§ **Work item**: When you have gone through the records, report how many lines include "whose", giving the number and nothing more.

- - - -

First-principles data

At the MS1 level, vanadium incorporated on the Ru sublattice in ruthenium diboride [Pmmn, #59] (1 in every 8 substituted) (remark: doubtful: it includes the strain energy of another functional's geometry) shows a substitution energy E_sub of -1.13 eV.

At the r2SCAN-L level, a neutral vacancy on the Ta sublattice (next to 2 Pd and 12 Ta) in Ta3Pd2 [I4/mmm, #139] (supercell of 25 atoms) shows a density of electronic states g(E) within roughly 0.4 eV on either side of the Fermi level of 0.748 states/eV per atom.

According to r2SCAN, a neutral Se-on-Sc antisite (next to 1 Au and 5 Se) in Sc4AuSe3 [P2/c] (32-atom cell) has a density of electronic states g(E) within roughly 0.4 eV on either side of the Fermi level of 0.501 states/eV per atom.

According to PET-MAD-S 1.6+D3(BJ) (machine-learned potential), Li4V4Os4Sn3Pb [P-43m, #215] has a volume per atom of 14.8 A^3/atom.

At the PET-OMat-S (machine-learned potential) level, a neutral As vacancy (next to 4 Ga) in Ga4BAs5 [I-4] (40-atom cell, from the pure elements) shows a defect formation energy of 2.65 eV.

According to MACE-MPA-0 (machine-learned potential), FeCoNi3 [Cm, #8] has a volume per atom of 11.2 A^3/atom.

According to HSE06, Tl3ClBr2 [Immm, #71] has a lattice parameter along the a axis of 4.718 angstrom, a unit cell dimension b of 6.690 angstrom, a c lattice constant of 14.16 angstrom, a mass per unit volume of 6.006 g/cm3, a mean nearest-neighbour (NN) spacing of 3.307 angstrom and a shortest interatomic distance d_min of 3.266 angstrom.

According to r2SCAN+SOC, a neutral vacancy on the Sc sublattice (site 1 of 2) in Sc6Ge2PTe3 [C2/m, #12] (supercell of 36 atoms) has a density of electronic states g(E) within roughly 0.4 eV on either side of the Fermi level of 0.228 states/eV per atom.

At the AM05 level, the (100) surface of RuCo2Ni2 [C2/m] (10.8 Å film) (remark: doubtful: it includes the strain energy of another functional's geometry) shows a surface energy γ of 2.98 J m-2.

According to r2SCAN, a neutral vacancy on the O sublattice (next to 1 Mg and 2 Ti) in SrMg2Ti2O7 [Imm2, #44] (24-atom simulation cell, with respect to the elemental phases) has a defect formation energy of 6.03 eV.

At the PBEsol level, the LaYAgAl(110) surface [F-43m, #216] (7.8 Å thick) (remark: doubtful: the cell's symmetry or starting geometry may have kept it from a lower structure) shows a surface energy γ of 0.98 J m-2.

At the r2SCAN level, the LaNbPO(100) surface [P4/nmm, #129] (12.0 Å thick) shows a work function Φ of 3.42 eV.

At the HISS level, the Ag2InGaTe4(100) surface [I-42m, #121] (12.5 Å thick) shows an ionization potential of 5.27 eV.

According to PBEsol, In substituting for Ge (4-fold site) in Sc2Ni4GaGe3 [P-4m2] (1 in 12) has a density of electronic states g(E) within roughly 0.4 eV on either side of the Fermi level of 0.655 states/eV per atom.

At the PBEsol level, Bi incorporated on the Sn sublattice in SnGeSi3 [R-3m, #166] (1 in every 6 substituted) (remark: doubtful: it relaxed to a cell whose proportions differ from the given one's by over 8%) shows a density of electronic states g(E) within roughly 0.4 eV on either side of the Fermi level of 0.182 states/eV per atom.

According to PBEsol, In incorporated on the Pd sublattice in CaPdAl6 [P4/mmm, #123] (1 in every 4 substituted) has a density of electronic states g(E) within roughly 0.4 eV on either side of the Fermi level of 0.268 states/eV per atom.

According to PBEsol, a neutral vacancy on the Bi sublattice in LaNiBi [F-43m, #216] (24-atom simulation cell, with respect to the elemental phases) has a defect formation energy of 3.47 eV.

At the HSE06 level, N incorporated on the O sublattice (site 6 of 7) in Zn2SeMoO7 [P2_1, #4] (1 in every 28 substituted) shows a computed maximum bandgap in the neighbourhood of the Fermi energy of 2.386 eV, a computed E_gap (HOMO-LUMO) of 2.276 eV, a total spin moment ms of the cell of 1 μB and a largest on-site spin moment of 0.644 μB.

At the PBEsol level, a (001) thin film of NiFe2Se4 (around 10 Å in thickness) shows a work function Φ of 4.93 eV.

According to vdW-DF-C09, HfP2O6Cl2 [P-3m1] (remark: doubtful: it relaxed to a cell whose proportions differ from the given one's by over 8%) has a directionally averaged hole effective mass (harmonic mean) of 3.073 m₀.

According to r2SCAN+rVV10+SOC, orthorhombic platinum silicide has a volume per atom of 14.9 A^3/atom. Experimentally, PtSi (Pnma) has a volume of 14.79 Å³/atom (diffraction).

According to N12, the YSc4Ir5(101) surface [P4/mmm, #123] (9.5 Å thick) (remark: doubtful: it includes the strain energy of another functional's geometry) has a surface energy γ of 2.38 J m-2.

At the rMS-RPBEl level, a neutral vacancy on the Sc sublattice (site 4 of 5) in YSc5InN7 [Cm, #8] (supercell of 28 atoms) (remark: doubtful: the moment doesn't fit the electron count, so bands are partly filled on this k-mesh) shows a computed maximum bandgap in the neighbourhood of the Fermi energy of 1.175 eV and a computed E_gap (HOMO-LUMO) of 0.000 eV.

According to PBEsol+DMFT, TlFeSe2 [C2/m, #12] (remark: not the ground state) has a computed energy gap of 0.00 eV. Experiment gives it a band gap of 0.68 eV (electrical conductivity vs temperature).

At the HSE06 level, the Zr3N(11-20) surface [R-3c, #167] (14.0 Å thick) shows a computed energy gap of 0.00 eV.

At the r2SCAN level, the (001) surface of BaHfS3 [Pnma] (6.9 Å film) (remark: doubtful: the cells may differ in a second way, such as a distortion that only some of them made, so their differences needn't come from the stated change) shows a computed energy gap of 2.19 eV.

According to HSE06, Pb substituting for Al in A15 Mo3Al [Pm-3n] (1 in 8) (remark: doubtful: it includes the strain energy of another functional's geometry) has a substitution energy E_sub of 2.76 eV.

At the BLYP level, the (100) surface of YPdBi2 [P4/nmm] (4.6 Å film) shows a work function Φ of 3.79 eV.

At the HSE06 level, the (11-20) surface of Y2CF2 [P-3m1] (9.1 Å film) shows a surface energy γ of 1.59 J m-2.

According to HSE06, a neutral Cu vacancy (site 6 of 6) in Mg3Cu8In [Cm] (36-atom cell, from the pure elements) (remark: doubtful: it includes the strain energy of another functional's geometry) has a defect formation energy of 0.86 eV.

According to PBEsol+D3, Sn incorporated on the In sublattice in InGa2As3 [P1, #1] (1 in every 6 substituted) (remark: doubtful: it includes the strain energy of another functional's geometry) has a substitution energy E_sub of 0.53 eV.

According to r2SCAN, Hf4ZrTi3O4 [Cm, #8] has a density of electronic states g(E) within roughly 0.4 eV on either side of the Fermi level of 0.307 states/eV per atom and a ΔE_mix vs. P2/m HfTiO and P2/m HfZrO of 12.95 meV/atom.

- - - -

§ **Solution below**: 2